| Work order |
According to the blog post on community catalog release 2.8.0, how many GeoTIFF files does the Global Mangrove Canopy Height Maps dataset include?

Catalog Updates & Must-Have Datasets With Community Catalog Release 2.8.0
Think 490 TB, 2500+ datasets, 600 thousand plus visits per month. Release 2.8.0 comes with a completely new rewrite of the look and feel of the community catalog and some must have datasets.
Release 2.8.0 🚀 starts with a focus on the rewrite of the community catalog 📚 which was based on a lot of user feedback 🗣️, some great discussion around how to allow for better navigation 🧭 and easier user flow 💨 as the catalog grows further. We didn’t forget the datasets 📊 and this release came with a few interesting 👀 and some must have datasets being added to the community catalog. We achieved some milestones with over 2500+ datasets 📁 and expanded to about 490+TB of data.
You can read about the improved new community catalog look and feel in our earlier post or just head over to the catalog page. This blog focuses on some of the key datasets that were added to enrich the scope and variety of datasets present.
Global Mangrove Canopy Height Maps (12m)
The Global Mangrove Canopy Height Maps dataset offers high-resolution global mangrove canopy height maps for 2015, with a 12-meter resolution. The canopy height estimates were derived from TanDEM-X digital surface models, calibrated and validated using GEDI Lidar data. Covering a circum-equatorial band between 34°N and 39°S latitude, the dataset spans the majority of the world's mangrove ecosystems. It includes 1,443 GeoTIFF files, each representing a 1° by 1° tile, with filenames indicating the latitude and longitude of the tile's southwest corner.
These canopy height maps are invaluable for studying local-scale geophysical and environmental conditions that influence forest structure and carbon cycle dynamics in mangrove ecosystems. The data, sourced from the German Aerospace Agency’s TanDEM-X mission, the Global Mangrove Watch map, and GEDI Lidar data, provides critical insights for researchers and conservationists.
Global 30 m Wetland Map with a Fine Classification System (2000-2022)
The Global 30 m Wetland Map with a Fine Classification System (GWL_FCS30) dataset is a high-resolution global wetland map that offers detailed insights into wetland ecosystems across the world. With a 30-meter spatial resolution, this dataset spans from 2000 to 2022 and classifies wetlands into eight distinct subcategories, including both coastal tidal and inland wetlands. The classification system distinguishes among types such as mangroves, salt marshes, tidal flats, permanent water, swamps, marshes, flooded flats, and saline wetlands. This detailed categorization is crucial for understanding the diverse ecological functions and management needs of various wetland types.

| Source data |
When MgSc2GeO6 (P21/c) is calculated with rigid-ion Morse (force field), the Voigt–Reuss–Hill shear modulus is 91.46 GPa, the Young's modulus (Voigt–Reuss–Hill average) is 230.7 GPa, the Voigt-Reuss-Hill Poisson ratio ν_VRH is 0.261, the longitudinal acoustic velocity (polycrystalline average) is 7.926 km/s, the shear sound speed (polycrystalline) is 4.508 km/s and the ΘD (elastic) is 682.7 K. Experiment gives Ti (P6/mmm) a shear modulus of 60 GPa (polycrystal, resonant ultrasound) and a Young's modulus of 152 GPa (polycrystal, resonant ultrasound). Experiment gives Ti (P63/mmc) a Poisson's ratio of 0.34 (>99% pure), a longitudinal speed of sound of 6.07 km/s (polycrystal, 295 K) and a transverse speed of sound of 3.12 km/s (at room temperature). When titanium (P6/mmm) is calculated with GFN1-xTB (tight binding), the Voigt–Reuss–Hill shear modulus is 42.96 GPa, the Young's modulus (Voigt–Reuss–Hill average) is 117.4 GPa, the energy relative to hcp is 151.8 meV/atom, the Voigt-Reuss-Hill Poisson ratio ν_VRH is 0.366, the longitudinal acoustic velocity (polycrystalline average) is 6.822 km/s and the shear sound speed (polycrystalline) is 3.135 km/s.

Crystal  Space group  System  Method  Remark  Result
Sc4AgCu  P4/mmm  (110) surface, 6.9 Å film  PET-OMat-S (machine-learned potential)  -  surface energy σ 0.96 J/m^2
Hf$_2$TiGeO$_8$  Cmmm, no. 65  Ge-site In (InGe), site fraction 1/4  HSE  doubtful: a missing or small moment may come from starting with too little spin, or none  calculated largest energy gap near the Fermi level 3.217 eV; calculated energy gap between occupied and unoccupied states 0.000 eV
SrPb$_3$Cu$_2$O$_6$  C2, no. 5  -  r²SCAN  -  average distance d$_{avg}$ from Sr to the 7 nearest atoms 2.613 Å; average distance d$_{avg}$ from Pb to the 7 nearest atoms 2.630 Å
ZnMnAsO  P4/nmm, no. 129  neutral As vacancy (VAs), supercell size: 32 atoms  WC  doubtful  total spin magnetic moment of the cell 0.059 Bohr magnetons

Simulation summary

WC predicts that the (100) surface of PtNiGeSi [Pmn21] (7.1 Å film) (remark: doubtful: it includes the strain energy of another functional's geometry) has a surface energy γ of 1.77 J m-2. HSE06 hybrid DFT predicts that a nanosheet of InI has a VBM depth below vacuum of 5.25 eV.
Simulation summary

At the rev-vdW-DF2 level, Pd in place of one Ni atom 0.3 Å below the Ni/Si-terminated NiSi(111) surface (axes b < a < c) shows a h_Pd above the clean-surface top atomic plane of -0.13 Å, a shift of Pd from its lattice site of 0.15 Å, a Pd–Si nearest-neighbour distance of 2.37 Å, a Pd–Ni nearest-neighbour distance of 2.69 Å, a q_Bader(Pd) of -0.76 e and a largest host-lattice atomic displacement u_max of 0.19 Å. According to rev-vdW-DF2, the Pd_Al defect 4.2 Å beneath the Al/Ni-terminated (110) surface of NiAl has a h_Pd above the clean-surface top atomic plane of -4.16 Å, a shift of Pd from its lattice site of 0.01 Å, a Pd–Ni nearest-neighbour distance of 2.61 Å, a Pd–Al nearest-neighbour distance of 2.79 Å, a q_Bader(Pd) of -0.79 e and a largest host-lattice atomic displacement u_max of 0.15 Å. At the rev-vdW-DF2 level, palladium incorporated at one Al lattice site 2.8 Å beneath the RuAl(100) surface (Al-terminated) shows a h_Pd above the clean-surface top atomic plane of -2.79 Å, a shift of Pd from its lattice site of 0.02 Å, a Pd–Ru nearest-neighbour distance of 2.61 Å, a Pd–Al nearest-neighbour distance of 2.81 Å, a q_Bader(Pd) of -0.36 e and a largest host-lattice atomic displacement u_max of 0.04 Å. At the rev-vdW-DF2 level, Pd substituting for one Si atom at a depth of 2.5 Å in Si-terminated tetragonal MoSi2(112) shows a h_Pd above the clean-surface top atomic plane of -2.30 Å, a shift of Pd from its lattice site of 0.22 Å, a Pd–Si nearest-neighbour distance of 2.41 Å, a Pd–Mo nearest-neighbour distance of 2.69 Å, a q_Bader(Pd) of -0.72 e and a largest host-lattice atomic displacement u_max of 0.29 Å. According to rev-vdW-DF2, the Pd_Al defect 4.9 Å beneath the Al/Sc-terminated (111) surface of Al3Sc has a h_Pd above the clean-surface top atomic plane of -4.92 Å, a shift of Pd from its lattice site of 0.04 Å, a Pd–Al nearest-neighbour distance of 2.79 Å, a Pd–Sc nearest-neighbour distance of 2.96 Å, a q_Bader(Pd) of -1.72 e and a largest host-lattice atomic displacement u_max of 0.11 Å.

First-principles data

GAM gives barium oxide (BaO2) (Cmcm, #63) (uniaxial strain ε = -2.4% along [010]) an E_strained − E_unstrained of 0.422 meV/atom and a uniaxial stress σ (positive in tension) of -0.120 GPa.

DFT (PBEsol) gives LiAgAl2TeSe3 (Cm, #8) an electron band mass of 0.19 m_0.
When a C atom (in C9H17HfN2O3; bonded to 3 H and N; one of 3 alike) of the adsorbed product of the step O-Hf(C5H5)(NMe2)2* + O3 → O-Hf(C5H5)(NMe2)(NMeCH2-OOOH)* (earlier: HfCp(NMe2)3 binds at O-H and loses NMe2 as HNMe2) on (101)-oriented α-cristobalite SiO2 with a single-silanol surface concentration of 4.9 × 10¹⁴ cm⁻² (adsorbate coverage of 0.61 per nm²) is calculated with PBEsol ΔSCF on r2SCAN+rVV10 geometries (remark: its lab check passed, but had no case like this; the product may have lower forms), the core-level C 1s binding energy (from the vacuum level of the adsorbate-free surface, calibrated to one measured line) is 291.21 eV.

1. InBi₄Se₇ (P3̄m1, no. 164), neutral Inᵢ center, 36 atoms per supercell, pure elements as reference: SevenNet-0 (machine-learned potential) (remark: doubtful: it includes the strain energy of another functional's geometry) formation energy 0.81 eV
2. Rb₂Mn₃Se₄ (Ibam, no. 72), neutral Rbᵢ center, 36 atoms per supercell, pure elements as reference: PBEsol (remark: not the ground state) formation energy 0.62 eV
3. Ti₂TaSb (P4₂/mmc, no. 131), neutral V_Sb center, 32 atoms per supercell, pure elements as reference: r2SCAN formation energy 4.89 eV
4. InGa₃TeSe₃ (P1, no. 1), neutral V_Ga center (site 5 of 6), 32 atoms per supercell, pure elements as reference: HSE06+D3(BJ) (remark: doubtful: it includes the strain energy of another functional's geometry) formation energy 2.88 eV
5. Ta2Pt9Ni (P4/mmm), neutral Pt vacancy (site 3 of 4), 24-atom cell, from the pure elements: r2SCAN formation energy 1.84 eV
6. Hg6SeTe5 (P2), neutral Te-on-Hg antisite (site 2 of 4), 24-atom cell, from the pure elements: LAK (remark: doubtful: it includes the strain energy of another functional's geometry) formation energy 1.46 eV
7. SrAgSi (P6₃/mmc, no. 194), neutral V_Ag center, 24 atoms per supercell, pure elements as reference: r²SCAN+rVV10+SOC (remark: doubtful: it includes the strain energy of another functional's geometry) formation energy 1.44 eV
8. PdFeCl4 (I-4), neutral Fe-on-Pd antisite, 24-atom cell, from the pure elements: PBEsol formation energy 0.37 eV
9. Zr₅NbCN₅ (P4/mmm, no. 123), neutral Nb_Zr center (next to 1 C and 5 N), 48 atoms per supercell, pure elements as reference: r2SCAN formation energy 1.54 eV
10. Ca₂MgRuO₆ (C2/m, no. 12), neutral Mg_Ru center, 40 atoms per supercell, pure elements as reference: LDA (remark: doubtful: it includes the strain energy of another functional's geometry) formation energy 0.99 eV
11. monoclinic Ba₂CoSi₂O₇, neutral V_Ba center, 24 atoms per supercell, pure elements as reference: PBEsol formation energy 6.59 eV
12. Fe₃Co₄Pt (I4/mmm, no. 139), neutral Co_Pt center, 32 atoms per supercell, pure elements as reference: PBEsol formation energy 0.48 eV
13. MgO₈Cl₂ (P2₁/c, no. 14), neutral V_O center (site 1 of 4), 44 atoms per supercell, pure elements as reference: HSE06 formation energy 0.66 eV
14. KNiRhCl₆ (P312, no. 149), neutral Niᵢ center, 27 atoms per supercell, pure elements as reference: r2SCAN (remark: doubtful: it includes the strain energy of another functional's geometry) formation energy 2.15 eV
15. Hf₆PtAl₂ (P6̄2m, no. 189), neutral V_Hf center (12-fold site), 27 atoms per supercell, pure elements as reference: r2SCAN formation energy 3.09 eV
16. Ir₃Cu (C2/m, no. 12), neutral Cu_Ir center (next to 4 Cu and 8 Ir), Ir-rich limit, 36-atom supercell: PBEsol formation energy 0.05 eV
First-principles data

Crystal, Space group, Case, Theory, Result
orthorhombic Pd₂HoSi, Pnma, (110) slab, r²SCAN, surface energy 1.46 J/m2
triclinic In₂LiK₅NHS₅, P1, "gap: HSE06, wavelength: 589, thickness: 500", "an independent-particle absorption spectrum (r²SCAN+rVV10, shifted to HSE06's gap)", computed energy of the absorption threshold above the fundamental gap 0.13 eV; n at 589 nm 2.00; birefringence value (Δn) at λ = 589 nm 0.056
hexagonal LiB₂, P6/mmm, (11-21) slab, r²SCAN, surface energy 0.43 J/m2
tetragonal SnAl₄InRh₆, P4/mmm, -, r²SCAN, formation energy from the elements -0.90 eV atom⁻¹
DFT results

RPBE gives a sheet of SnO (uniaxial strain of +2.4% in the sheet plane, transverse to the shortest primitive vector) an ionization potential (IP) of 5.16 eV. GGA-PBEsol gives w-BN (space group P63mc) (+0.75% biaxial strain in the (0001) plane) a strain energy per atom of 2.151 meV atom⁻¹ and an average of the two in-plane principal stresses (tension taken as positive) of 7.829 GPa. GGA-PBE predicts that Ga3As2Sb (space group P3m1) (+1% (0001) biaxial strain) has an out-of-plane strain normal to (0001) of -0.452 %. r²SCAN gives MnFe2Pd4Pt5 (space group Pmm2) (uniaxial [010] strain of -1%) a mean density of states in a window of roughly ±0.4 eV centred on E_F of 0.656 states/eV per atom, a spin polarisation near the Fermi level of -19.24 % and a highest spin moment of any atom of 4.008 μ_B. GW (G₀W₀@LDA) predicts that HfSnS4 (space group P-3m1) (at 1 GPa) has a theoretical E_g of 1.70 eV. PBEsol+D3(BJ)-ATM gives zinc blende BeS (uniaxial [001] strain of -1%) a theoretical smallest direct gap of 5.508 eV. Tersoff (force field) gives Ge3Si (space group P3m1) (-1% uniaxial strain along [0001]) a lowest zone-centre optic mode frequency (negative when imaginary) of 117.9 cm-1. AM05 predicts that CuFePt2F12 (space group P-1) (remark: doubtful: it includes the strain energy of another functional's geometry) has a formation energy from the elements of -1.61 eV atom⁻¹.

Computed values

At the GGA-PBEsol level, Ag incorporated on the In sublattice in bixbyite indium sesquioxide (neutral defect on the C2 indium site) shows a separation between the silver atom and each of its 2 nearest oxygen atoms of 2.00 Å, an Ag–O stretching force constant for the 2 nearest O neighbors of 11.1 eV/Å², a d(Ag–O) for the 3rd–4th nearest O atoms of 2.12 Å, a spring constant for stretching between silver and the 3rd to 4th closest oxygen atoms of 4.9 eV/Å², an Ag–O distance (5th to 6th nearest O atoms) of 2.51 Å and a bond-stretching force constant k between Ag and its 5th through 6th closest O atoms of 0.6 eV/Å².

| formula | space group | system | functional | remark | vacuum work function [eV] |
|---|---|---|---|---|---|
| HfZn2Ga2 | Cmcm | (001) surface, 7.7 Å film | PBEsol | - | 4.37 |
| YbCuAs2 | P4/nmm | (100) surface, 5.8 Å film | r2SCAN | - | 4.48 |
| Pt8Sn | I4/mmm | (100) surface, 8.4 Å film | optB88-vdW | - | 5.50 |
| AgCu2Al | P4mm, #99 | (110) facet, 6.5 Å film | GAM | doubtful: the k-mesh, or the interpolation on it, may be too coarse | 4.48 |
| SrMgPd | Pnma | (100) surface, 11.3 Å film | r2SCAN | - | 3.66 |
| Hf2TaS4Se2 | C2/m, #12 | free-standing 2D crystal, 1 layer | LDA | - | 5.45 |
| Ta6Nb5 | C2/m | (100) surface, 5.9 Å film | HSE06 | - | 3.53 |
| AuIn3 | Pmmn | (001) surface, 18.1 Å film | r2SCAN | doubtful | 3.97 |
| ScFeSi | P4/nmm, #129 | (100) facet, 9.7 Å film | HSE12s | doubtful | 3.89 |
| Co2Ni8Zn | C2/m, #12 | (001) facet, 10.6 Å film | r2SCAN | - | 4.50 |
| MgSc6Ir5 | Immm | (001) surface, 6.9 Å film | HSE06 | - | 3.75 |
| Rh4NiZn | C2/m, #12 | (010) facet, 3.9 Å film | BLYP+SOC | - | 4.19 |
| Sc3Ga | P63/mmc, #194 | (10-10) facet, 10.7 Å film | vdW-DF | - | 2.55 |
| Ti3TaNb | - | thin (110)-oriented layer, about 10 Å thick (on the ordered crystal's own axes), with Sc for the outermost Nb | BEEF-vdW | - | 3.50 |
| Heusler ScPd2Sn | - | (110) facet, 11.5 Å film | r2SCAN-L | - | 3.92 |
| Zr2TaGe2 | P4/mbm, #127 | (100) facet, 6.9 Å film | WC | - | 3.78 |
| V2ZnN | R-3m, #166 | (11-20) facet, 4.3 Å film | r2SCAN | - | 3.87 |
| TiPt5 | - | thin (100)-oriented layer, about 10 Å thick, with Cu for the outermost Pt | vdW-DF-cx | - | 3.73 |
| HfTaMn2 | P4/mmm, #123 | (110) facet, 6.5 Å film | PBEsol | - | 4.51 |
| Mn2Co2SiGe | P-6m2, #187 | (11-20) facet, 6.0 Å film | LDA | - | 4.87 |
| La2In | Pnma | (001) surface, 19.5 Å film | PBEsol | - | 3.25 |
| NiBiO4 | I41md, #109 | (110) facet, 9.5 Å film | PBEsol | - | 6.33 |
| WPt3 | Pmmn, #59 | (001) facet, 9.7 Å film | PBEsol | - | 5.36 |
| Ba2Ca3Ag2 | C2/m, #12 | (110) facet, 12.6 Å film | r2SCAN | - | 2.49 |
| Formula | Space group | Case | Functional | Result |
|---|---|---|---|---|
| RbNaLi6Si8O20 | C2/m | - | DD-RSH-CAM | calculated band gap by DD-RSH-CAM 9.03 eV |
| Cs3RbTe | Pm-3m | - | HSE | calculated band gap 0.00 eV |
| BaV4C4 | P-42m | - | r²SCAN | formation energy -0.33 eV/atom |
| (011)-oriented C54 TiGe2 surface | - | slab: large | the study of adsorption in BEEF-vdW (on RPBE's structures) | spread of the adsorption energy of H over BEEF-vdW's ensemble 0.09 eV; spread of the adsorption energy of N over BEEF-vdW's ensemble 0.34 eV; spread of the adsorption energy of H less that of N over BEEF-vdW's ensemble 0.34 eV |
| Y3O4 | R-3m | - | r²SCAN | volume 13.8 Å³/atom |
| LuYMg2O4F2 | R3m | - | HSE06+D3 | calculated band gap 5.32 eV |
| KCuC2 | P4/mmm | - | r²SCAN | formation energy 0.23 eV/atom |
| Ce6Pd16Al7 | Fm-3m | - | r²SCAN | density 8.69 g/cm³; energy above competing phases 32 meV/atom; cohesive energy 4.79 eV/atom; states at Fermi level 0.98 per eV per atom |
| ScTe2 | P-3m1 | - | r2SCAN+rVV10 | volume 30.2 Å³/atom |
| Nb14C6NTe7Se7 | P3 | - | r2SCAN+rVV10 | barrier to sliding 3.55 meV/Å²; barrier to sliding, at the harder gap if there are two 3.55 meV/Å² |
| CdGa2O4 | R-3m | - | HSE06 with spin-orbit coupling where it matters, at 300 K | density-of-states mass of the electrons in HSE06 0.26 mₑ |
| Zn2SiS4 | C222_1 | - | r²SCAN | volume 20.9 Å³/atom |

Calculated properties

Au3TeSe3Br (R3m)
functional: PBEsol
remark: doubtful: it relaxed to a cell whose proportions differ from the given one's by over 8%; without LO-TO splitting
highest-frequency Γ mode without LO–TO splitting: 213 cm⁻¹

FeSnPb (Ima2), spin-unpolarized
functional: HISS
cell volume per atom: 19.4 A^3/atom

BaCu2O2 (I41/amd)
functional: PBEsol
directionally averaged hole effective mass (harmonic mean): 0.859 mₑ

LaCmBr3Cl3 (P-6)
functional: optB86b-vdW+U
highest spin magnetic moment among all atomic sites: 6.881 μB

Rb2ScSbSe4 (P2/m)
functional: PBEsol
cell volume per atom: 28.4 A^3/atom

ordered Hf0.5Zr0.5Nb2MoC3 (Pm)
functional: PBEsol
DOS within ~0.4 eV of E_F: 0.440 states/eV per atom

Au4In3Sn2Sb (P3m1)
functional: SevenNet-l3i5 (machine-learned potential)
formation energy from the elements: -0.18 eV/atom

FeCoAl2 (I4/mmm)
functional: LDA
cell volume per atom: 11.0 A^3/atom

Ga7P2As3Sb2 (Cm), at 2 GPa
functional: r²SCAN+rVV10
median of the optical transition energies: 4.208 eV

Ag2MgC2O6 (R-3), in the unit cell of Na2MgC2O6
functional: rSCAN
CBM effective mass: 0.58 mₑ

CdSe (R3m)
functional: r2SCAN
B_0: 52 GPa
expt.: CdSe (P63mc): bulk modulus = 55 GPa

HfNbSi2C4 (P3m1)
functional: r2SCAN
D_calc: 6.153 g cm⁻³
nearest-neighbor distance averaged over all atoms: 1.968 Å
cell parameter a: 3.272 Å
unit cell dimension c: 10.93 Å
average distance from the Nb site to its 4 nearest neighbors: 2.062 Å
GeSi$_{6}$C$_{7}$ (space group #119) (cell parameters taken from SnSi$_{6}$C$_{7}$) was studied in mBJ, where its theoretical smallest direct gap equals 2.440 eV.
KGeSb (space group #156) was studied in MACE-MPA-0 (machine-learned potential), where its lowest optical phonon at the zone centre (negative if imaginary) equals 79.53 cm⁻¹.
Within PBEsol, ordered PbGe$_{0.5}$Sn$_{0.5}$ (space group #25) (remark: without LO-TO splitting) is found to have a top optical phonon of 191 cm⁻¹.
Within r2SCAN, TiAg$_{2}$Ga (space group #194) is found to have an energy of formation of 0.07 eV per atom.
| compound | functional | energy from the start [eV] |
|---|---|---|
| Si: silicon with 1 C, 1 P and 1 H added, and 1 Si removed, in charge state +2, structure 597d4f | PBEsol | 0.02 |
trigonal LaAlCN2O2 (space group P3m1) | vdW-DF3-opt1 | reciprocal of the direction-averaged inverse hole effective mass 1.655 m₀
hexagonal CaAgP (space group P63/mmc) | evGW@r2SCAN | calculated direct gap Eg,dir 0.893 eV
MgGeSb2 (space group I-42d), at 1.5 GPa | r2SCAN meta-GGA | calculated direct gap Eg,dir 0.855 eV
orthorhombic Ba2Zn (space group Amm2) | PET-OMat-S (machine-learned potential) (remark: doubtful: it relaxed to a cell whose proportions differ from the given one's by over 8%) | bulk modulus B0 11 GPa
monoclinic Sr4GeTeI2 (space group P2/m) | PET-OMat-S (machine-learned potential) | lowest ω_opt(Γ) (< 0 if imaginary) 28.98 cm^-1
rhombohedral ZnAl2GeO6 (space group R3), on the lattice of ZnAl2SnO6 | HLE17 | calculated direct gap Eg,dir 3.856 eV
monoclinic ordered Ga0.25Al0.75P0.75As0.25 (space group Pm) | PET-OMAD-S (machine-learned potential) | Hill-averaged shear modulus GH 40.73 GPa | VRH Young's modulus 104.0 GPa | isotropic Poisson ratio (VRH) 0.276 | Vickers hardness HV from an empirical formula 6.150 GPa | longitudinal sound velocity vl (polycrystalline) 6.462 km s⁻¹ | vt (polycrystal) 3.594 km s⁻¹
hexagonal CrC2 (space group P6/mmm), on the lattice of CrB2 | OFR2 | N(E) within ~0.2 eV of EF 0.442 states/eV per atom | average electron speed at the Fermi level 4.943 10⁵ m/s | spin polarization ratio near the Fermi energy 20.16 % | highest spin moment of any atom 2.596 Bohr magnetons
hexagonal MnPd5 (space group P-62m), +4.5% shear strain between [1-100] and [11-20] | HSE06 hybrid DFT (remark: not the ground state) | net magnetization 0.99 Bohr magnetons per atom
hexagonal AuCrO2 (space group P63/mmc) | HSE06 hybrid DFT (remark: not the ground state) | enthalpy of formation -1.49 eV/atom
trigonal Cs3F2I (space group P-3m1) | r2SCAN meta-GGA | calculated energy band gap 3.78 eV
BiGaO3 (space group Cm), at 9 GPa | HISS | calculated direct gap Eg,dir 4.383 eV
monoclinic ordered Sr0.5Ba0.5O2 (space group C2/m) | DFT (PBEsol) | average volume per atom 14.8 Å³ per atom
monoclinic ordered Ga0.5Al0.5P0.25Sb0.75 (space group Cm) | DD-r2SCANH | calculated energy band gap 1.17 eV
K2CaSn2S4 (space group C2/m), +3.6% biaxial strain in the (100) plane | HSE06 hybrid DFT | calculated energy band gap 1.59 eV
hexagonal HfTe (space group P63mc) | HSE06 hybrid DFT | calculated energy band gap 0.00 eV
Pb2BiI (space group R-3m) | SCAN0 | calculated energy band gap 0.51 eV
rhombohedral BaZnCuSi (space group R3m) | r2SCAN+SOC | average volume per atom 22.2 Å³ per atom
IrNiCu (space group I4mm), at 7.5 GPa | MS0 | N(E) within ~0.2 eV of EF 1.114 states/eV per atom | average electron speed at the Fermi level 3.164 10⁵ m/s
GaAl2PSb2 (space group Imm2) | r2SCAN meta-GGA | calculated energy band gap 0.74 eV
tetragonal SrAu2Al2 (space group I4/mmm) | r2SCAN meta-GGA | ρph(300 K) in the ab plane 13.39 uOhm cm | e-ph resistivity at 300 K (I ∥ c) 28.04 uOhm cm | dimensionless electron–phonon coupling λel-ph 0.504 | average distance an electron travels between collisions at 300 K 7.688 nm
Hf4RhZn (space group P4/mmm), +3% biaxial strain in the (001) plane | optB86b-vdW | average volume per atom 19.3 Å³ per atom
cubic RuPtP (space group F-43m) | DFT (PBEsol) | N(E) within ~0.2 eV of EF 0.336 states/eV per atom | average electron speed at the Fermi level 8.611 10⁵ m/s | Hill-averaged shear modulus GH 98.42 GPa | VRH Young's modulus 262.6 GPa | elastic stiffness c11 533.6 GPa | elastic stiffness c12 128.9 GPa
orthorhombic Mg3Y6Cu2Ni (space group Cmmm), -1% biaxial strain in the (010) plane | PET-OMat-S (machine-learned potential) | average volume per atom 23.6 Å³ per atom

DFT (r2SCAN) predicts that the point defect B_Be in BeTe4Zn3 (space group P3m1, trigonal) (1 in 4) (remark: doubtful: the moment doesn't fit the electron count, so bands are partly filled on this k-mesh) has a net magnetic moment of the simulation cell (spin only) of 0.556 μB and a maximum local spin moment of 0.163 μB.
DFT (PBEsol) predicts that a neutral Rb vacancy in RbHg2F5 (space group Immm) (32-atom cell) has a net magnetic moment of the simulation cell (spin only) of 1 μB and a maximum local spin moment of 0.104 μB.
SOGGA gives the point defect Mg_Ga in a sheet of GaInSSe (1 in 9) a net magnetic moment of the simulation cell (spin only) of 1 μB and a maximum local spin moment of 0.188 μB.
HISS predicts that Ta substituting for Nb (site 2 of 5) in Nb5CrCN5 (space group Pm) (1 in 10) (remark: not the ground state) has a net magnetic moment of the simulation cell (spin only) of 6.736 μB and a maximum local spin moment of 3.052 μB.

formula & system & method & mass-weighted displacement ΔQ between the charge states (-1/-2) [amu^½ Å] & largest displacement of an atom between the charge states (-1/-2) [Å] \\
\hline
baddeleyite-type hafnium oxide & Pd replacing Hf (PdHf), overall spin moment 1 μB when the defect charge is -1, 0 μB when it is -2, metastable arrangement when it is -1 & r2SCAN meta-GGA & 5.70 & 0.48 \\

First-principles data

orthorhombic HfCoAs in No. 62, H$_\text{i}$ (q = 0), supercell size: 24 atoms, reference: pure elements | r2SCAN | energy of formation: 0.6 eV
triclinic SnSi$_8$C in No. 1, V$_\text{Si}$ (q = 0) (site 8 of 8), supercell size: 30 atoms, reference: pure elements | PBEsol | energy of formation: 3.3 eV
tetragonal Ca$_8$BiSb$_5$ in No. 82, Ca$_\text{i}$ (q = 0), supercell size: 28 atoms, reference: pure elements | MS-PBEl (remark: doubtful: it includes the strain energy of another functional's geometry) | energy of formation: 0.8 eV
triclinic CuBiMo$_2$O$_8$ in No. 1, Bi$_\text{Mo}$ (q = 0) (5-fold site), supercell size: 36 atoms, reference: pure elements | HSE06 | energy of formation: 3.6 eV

| Answer to the problem |
1,443 GeoTIFF files